Semantic vs Syntactic validations

Semantic validation and syntactic validation are two types of validation techniques used in software development to ensure that data entered into a system is accurate and conforms to the requirements of the system.

Syntactic validation checks the syntax of the input data and ensures that it adheres to the prescribed format. It checks whether the data entered is structured correctly and follows the expected syntax rules. For example, if an input field is supposed to accept only numerical data, a syntactic validation would ensure that only numerical characters are entered and reject any non-numeric characters.

Semantic validation, on the other hand, checks the meaning of the input data and ensures that it is valid in the context of the system. It checks whether the input data conforms to the business rules and logic of the system.

For example, if a system requires a date to be entered, a semantic validation would ensure that the date entered is valid, such as it’s not a future date or a date that has already passed.

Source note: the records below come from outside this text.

DFT results

1. non-crystalline InGaZnO₄, O atom (neighbours In at 2.11 Å (which has 5 O), In at 2.12 Å (5 O), In at 2.13 Å (5 O); 2.77 Å from the defect) at an O vacancy holding one H (charge +1; as H on metal; the missing O was bonded to 1 In, 1 Ga and 1 Zn; nearest metals Ga at 2.0 Å, Zn at 2.0 Å, In at 2.5 Å, Zn at 3.2 Å and In at 3.4 Å): LAK on r²SCAN geometries (remark: such values missed their lab check; a learned potential made the glass) C_Q(¹⁷O) 5.41 MHz, EFG asymmetry parameter η 0.44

{"compound": "SnCdTeSe", "space_group": "P4/mmm", "system": "at 3 GPa", "method": "r2SCAN meta-GGA", "cell volume per atom [Å^3/atom]": 26.3}
{"compound": "C4H4FN3O", "space_group": "P21/c", "system": "at 2 GPa", "method": "SCAN", "directional harmonic mean hole mass ⟨1/mh*⟩⁻¹ [m_e]": 2.737}
{"compound": "C₈H₇Cl₄N₂O₂", "space_group": "P2₁/m", "method": "SCAN+rVV10", "electronic DOS in a window of about ±0.4 eV centered on the Fermi energy [states/eV per atom]": 0.051}
{"compound": "SnSb3", "space_group": "I4/mmm", "method": "DFT (PBEsol)", "transverse sound velocity vt of the polycrystalline aggregate [km/s]": 1.979, "Debye temperature from elastic constants [K]": 215.7}
{"compound": "CBrAs", "space_group": "R3m", "system": "-1% biaxial strain in the (0001) plane", "method": "DFT-LDA", "remark": "doubtful", "me* [m_e]": 0.76}
{"compound": "C24H12Cl6", "space_group": "P-1", "method": "HSE06+D3(BJ)", "calculated smallest valence-to-conduction band gap at the same k-point [eV]": 2.158}
{"compound": "LiLaS2", "space_group": "R-3m", "method": "DFT (PBEsol)", "Debye temperature from elastic constants [K]": 282.2}
{"compound": "UFeS3", "space_group": "Cmcm", "system": "+2.4% uniaxial strain along [001]", "method": "HSE06 hybrid DFT", "remark": "doubtful: it relaxed to a cell whose proportions differ from the given one's by over 8%", "magnetization M [μB per atom]": 1.20}
{"compound": "CuC4N6", "space_group": "P42/mnm", "method": "DFT (PBEsol)", "directional harmonic mean hole mass ⟨1/mh*⟩⁻¹ [m_e]": 2.159, "elastic stiffness c11 [GPa]": 8.83, "elastic stiffness c12 [GPa]": 10.18, "elastic stiffness c13 [GPa]": 23.05, "elastic stiffness c33 [GPa]": 161.7, "elastic stiffness c44 [GPa]": 4.35}
{"compound": "YCoGa5", "space_group": "P4/mmm", "system": "+2.25% biaxial strain in the (001) plane", "method": "MACE-MPA-0 (machine-learned potential)", "cell volume per atom [Å^3/atom]": 18.0}
{"compound": "Ag₃POS₃", "space_group": "Cm", "method": "optB88-vdW", "enthalpy of formation [eV/atom]": -0.48}
{"compound": "TaIrCoCu", "space_group": "F-43m", "method": "HSE06 hybrid DFT", "calculated energy band gap [eV]": 0.00}
{"compound": "Cs2MnBr4", "space_group": "I4/mmm", "method": "MACE-MPA-0 (machine-learned potential)", "remark": "not the ground state", "incompressibility [GPa]": 7}
{"compound": "NbCu₂CoAl₂", "space_group": "Pmma", "system": "+1% uniaxial strain along [010]", "method": "DFT-LDA", "cell volume per atom [Å^3/atom]": 12.6}
{"compound": "ordered Hf₀.₂₅Zr₀.₇₅Sb₀.₅P₀.₅", "space_group": "P3m1", "method": "HSE06 hybrid DFT", "calculated energy band gap [eV]": 0.00}
{"compound": "YSc₄Ir₅", "space_group": "P4/mmm", "system": "+1.6% biaxial strain in the (001) plane", "method": "r2SCAN meta-GGA", "cell volume per atom [Å^3/atom]": 17.6}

In summary, syntactic validation checks the structure of the data, while semantic validation checks the meaning of the data. Both types of validation are important to ensure the accuracy and integrity of data entered into a system.

Introduction

Here we have created ‘Framework for semantic validation of observing setups’. This framework provides semantic validation which helps to prevent the users from making errors in their setups. This framework is supporting both MID and LOW schema validation as well as Scheduling Block(MID).

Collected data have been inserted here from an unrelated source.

Sr2Ag4GaSn3 (space group C222), Na substituting for Sr, 1 in 6
functional: BEEF-vdW
substitution energy: 1.59 eV

SrMgPdGe2 (space group No. 119), cadmium-for-palladium substitution (CdPd), 1 out of 5
functional: HSE
near-Fermi-level density of states (DOS, window half-width ≈ 0.4 eV): 0.225 states/eV per atom

Rb2NaNbOF5 (space group I4mm), neutral F vacancy (2-fold site), 30-atom cell, from the pure elements
functional: WC
remark: doubtful: it includes the strain energy of another functional's geometry
formation energy E_f: 6.87 eV

CuZn2P2O8 (space group P-1), (001) surface, 6.1 Å film
functional: vdW-DF-C09
total magnetic moment per atom: 0.08 μ_B/atom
DFT results

Q: What does r2SCAN give for Zn₂HgMgTeSe₃ [Cc, #9]?
A: The hole mass (harmonic mean over directions) is 0.248 m_e and the energy relative to the Cm order with 67% unlike pairs is -2.772 meV/atom.

Q: What does r2SCAN+D3(BJ) give for La3InTe6 [R3m]?
A: The hole mass (harmonic mean over directions) is 1.030 m_e.

Task: estimate the PBEsol result for Na2AgCoCl6 [P-3m1].
Answer: hole mass (harmonic mean over directions) 2.489 m_e

Task: estimate the HSE06+D3 result for C8H19AlCl2N2 [P21] (remark: doubtful).
Answer: hole mass (harmonic mean over directions) 6.506 m_e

Computed values

P-3m1 HfSe2(0001) on R-3 CrCl3(0001) by r²SCAN+rVV10 -> work of separation W_sep 0.207 J/m², shortest nearest-neighbour distance across the interface 3.49 Å, interfacial dipole shift 0.0311 eV
Ge/Si0.625Ge0.375 heterojunction on a (110) Si substrate by HSE06+SOC -> conduction band lineup (Si0.625Ge0.375 measured from Ge) -0.0632 eV, valence band lineup (Ge measured from Si0.625Ge0.375) 0.685 eV, computed energy gap of Ge 0.173 eV, computed energy gap of Si0.625Ge0.375 0.795 eV
rhombohedral Ti2O3(11-20)/B1 MgO(100) interface by r²SCAN+rVV10 (remark: this method failed a lab check: work of separation) -> work of separation W_sep 1.07 J/m²
PbSn3O8 (#10), face: (1 0 0) by r2SCAN -> contribution of {100} to the surface area of the equilibrium crystal shape (ECS) 14 %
Formula  Space group  Case  Theory  Remark  Result
one Fe atom on free-standing monolayer 1T-TiS2 with two S vacancies, one in each face and as close as they can be  -  -  HSE06+rVV10 on r2SCAN+rVV10 geometries  the same calculation in r2SCAN+rVV10 missed its lab check; includes a lasting relaxation of the sheet; the empty opening is metastable  binding strength at the deepest site, measured from the isolated atom (positive if bound) 3.39 eV; saddle-point energy for passing through, measured from the free-atom limit -2.14 eV; energy of the lowest-energy site referenced to the adatom on the pristine sheet -0.04 eV; energy difference between the penetration transition state and an adatom on the pristine sheet, positive if the transition state is higher 1.21 eV
CuAl2  #140  Ti_Al–Ti_Al defect pair, θ phase structure, 96-site supercell  RPBE on rescaled r2SCAN geometries  not checked against measurements  binding energy of the lowest-energy configuration found (positive = attractive) 0.123 eV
First-principles data

According to HSE06, a H atom occupying an O lattice site (H_O) in wurtzite beryllium oxide (1 in every 36 substituted) has a calculated widest band gap in the vicinity of the Fermi level of 5.848 eV, a calculated energy gap between occupied and unoccupied states of 2.273 eV, a total spin magnetic moment of the cell of 1 Bohr magnetons and a largest single-site spin moment (m_max) of 0.136 Bohr magnetons. Measurements on undoped BeO (wurtzite, P63mc) find a band gap of 10.59 eV.
At the HISS level, nickel selenite (NiSeO3) in No. 62 (remark: not the ground state) shows a largest single-site spin moment (m_max) of 1.795 Bohr magnetons. Experimentally, it has an ordered moment of 2.11 μB (for Ni, 2.3 K, neutron powder diffraction).
At the EAM (force field) level, CoNi3 in No. 166 shows a bulk modulus K of 180 GPa.
According to r2SCAN+SOC, the (1 0 0) face of PtSnTe in No. 29 (slab thickness = 13.0 Å) (remark: doubtful: it includes the strain energy of another functional's geometry) has a surface energy of 0.86 J/m2.
According to PBEsol, a N atom occupying a C lattice site (N_C) (site 3 of 4) in disilicon carbide (Si2C) in No. 8 (25% N substitution) has an average DOS within approximately ±0.4 eV of the Fermi level of 0.204 states/eV per atom.
According to PBEsol+D3(BJ), Na3TeH in No. 221 has an isotropic shear modulus μ (Hill approximation) of 22.73 GPa, a Young's modulus (Voigt–Reuss–Hill average) of 54.08 GPa, a second-order elastic constant C11 of 57.50 GPa, a second-order elastic constant C12 of 14.77 GPa, a second-order elastic constant C44 of 23.69 GPa and a Poisson's ratio (Voigt–Reuss–Hill average) of 0.189.
At the SevenNet-0 (machine-learned potential) level, Y3Cu4Si3Ge in No. 44 shows a transverse sound velocity vt of the polycrystalline aggregate of 2.590 km s⁻¹ and a Debye temperature from elastic wave velocities of 336.0 K.
According to HSE06, the (0 1 0) face of BaWN3 in No. 12 (slab thickness = 5.8 Å) has a calculated direct gap Eg,dir of 1.633 eV.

1. Ni₅Si₃ [I4cm]: r²SCAN calculated E_gap 0.0 eV
2. CaCd₃I₈ [R3̄m]: r2SCAN+rVV10 Vzz(Ca) 0.095 ×10²¹ V/m², EFG asymmetry parameter η at the Ca site 0.00, magnitude of CQ(Ca) 0.094 MHz, highest NQR transition frequency for Ca 0.020 MHz, Vzz(Cd) -0.63 ×10²¹ V/m², EFG asymmetry parameter η at the Cd site 0.04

compound	space group	case	functional	remark	theoretical band gap E$_g$ [eV]
monoclinic Al$_8$Pt$_4$IrAg	P2/m	-	HSE06 hybrid DFT	-	0.00
Ba2OsN2	I4/mmm	-	DFT (PBEsol)	doubtful: the gap is so narrow that the bands may be crossed or inverted	0.06
tetragonal FeHfSi	P4/nmm	-	WC	-	0.00
monoclinic CrCoLi$_2$O$_4$	C2/m	+1% [001] uniaxial strain	DFT (PBEsol)	-	0.66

F₄Sn (I4̄3m) by PET-OMat-S+D3(BJ) (machine-learned potential) -> lowest Γ-point phonon frequency excluding acoustic modes (imaginary reported as negative) 66.52 cm⁻¹
AlLiMg₂Se₄ (I4̄) by r²SCAN -> lowest Γ-point phonon frequency excluding acoustic modes (imaginary reported as negative) 83.96 cm⁻¹, average ε_∞ 4.403, directionally averaged long-wavelength refractive index 2.098, birefringence (n_e − n_o) -0.007
LiNbS₃ (Amm2) by PET-OMAD-S (machine-learned potential) -> lowest Γ-point phonon frequency excluding acoustic modes (imaginary reported as negative) -130.2 cm⁻¹
CdHgSeTe (R3m) by GGA-PBEsol -> lowest Γ-point phonon frequency excluding acoustic modes (imaginary reported as negative) 20.30 cm⁻¹
Y6AlGaSe4 (C2/m), +1% biaxial strain in the (001) plane by GGA-PBEsol -> lowest Γ-point phonon frequency excluding acoustic modes (imaginary reported as negative) 80.19 cm⁻¹
BaSrHf2O6 (R3) by GGA-PBEsol -> lowest Γ-point phonon frequency excluding acoustic modes (imaginary reported as negative) 102.3 cm⁻¹, average ε_∞ 4.061, directionally averaged long-wavelength refractive index 2.015, birefringence (n_e − n_o) -0.085
AlCdCuS₃ (Cm) by HSE -> lowest Γ-point phonon frequency excluding acoustic modes (imaginary reported as negative) 61.84 cm⁻¹
kesterite Cu2ZnSnSe4 (I-4) by r²SCAN -> lowest Γ-point phonon frequency excluding acoustic modes (imaginary reported as negative) 60.96 cm⁻¹, orientation-averaged phonon thermal conductivity at 300 K 7.075 W/(m K), lattice thermal conductivity perpendicular to the c axis at 300 K 6.937 W/(m K), lattice thermal conductivity parallel to c (300 K) 7.352 W/(m K), average κ_L at 300 K (isotopically pure) 7.146 W/(m K); vs lab value: thermal conductivity = 3.2 W/(m K), thermal conductivity = 3.3 W/(m K) (300 K)
CaNiSe₂ (Cmcm) by GGA-PBEsol -> lowest Γ-point phonon frequency excluding acoustic modes (imaginary reported as negative) -63.23 cm⁻¹
BiCrO₃ (R3c) by GGA-PBEsol -> lowest Γ-point phonon frequency excluding acoustic modes (imaginary reported as negative) 83.34 cm⁻¹
Ge₅N₈Sn (F4̄3m), +1.6% (001) biaxial strain by GGA-PBEsol -> lowest Γ-point phonon frequency excluding acoustic modes (imaginary reported as negative) 136.2 cm⁻¹, orientation-averaged phonon thermal conductivity at 300 K 25.82 W/(m K), lattice thermal conductivity perpendicular to the c axis at 300 K 24.68 W/(m K), lattice thermal conductivity parallel to c (300 K) 28.12 W/(m K), average κ_L at 300 K (isotopically pure) 26.97 W/(m K)
NbS₂ (R3̄m) by DFT-LDA -> lowest Γ-point phonon frequency excluding acoustic modes (imaginary reported as negative) 230.7 cm⁻¹
AuO₂Rb₅Te (P4/mmm) by GGA-PBEsol -> lowest Γ-point phonon frequency excluding acoustic modes (imaginary reported as negative) 44.40 cm⁻¹, average ε_∞ 3.483, orientation-averaged phonon thermal conductivity at 300 K 0.830 W/(m K), lattice thermal conductivity perpendicular to the c axis at 300 K 0.803 W/(m K), lattice thermal conductivity parallel to c (300 K) 0.885 W/(m K), average κ_L at 300 K (isotopically pure) 0.833 W/(m K)
Al₂B₃Ga₂P₇ (I4̄m2) by GGA-PBEsol -> lowest Γ-point phonon frequency excluding acoustic modes (imaginary reported as negative) 74.09 cm⁻¹
AlBrS (P3m1) by r2SCAN+D3(BJ) -> lowest Γ-point phonon frequency excluding acoustic modes (imaginary reported as negative) 83.51 cm⁻¹, orientation-averaged phonon thermal conductivity at 300 K 3.292 W/(m K), lattice thermal conductivity perpendicular to the c axis at 300 K 4.392 W/(m K), lattice thermal conductivity parallel to c (300 K) 1.092 W/(m K), average κ_L at 300 K (isotopically pure) 3.304 W/(m K)
BeMg3S3Se (R3m) by PET-OMat-S (machine-learned potential) -> lowest Γ-point phonon frequency excluding acoustic modes (imaginary reported as negative) 41.37 cm⁻¹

For creating this framework there are some requirements and architecture have already provided. These are as follows:

JSON validator file

Three seperate JSON files have been created for Mid, Low and Scheduling Block Definition (MID) schemas to store all the parameters present in assign & configure resources along with its business rules and errors.

Created a seperate constant file to maintain all telvalidation constant. From there we are importing JSON validator file in semantic_validator for Mid, Low as well as Scheduling Block Definition (MID) schemas.

Below are the commands to import JSON validator files.

from ska_telmodel.data import TMData

from .constant import (
    LOW_VALIDATION_CONSTANT_JSON_FILE_PATH,
    MID_VALIDATION_CONSTANT_JSON_FILE_PATH,
    SBD_VALIDATION_CONSTANT_JSON_FILE_PATH,
)

Created a method that accepts ‘interface’ as parameter. Inside that there is a dictionary named ‘validation_constants’ which have ‘key’ (low, mid, sbd ) and value pair. Based on the key provided it will return JSON path as ‘value’.

def get_validation_data(interface: str):

"""
:param interface: interface uri from the config.
"""
validation_constants = {
    "low": LOW_VALIDATION_CONSTANT_JSON_FILE_PATH,
    "mid": MID_VALIDATION_CONSTANT_JSON_FILE_PATH,
    "sbd": SBD_VALIDATION_CONSTANT_JSON_FILE_PATH,
}

for key, value in validation_constants.items():
    if key in interface:
        return value
# taking mid interface as default cause there is no any specific
# key to differentiate the interface
return MID_VALIDATION_CONSTANT_JSON_FILE_PATH

Adding a new parameter in JSON validator file

Steps to add a new parameter in JSON validator file

  • Locate the appropriate place in the JSON structure:
    • Identify the parent key or object where the new parameter should be added.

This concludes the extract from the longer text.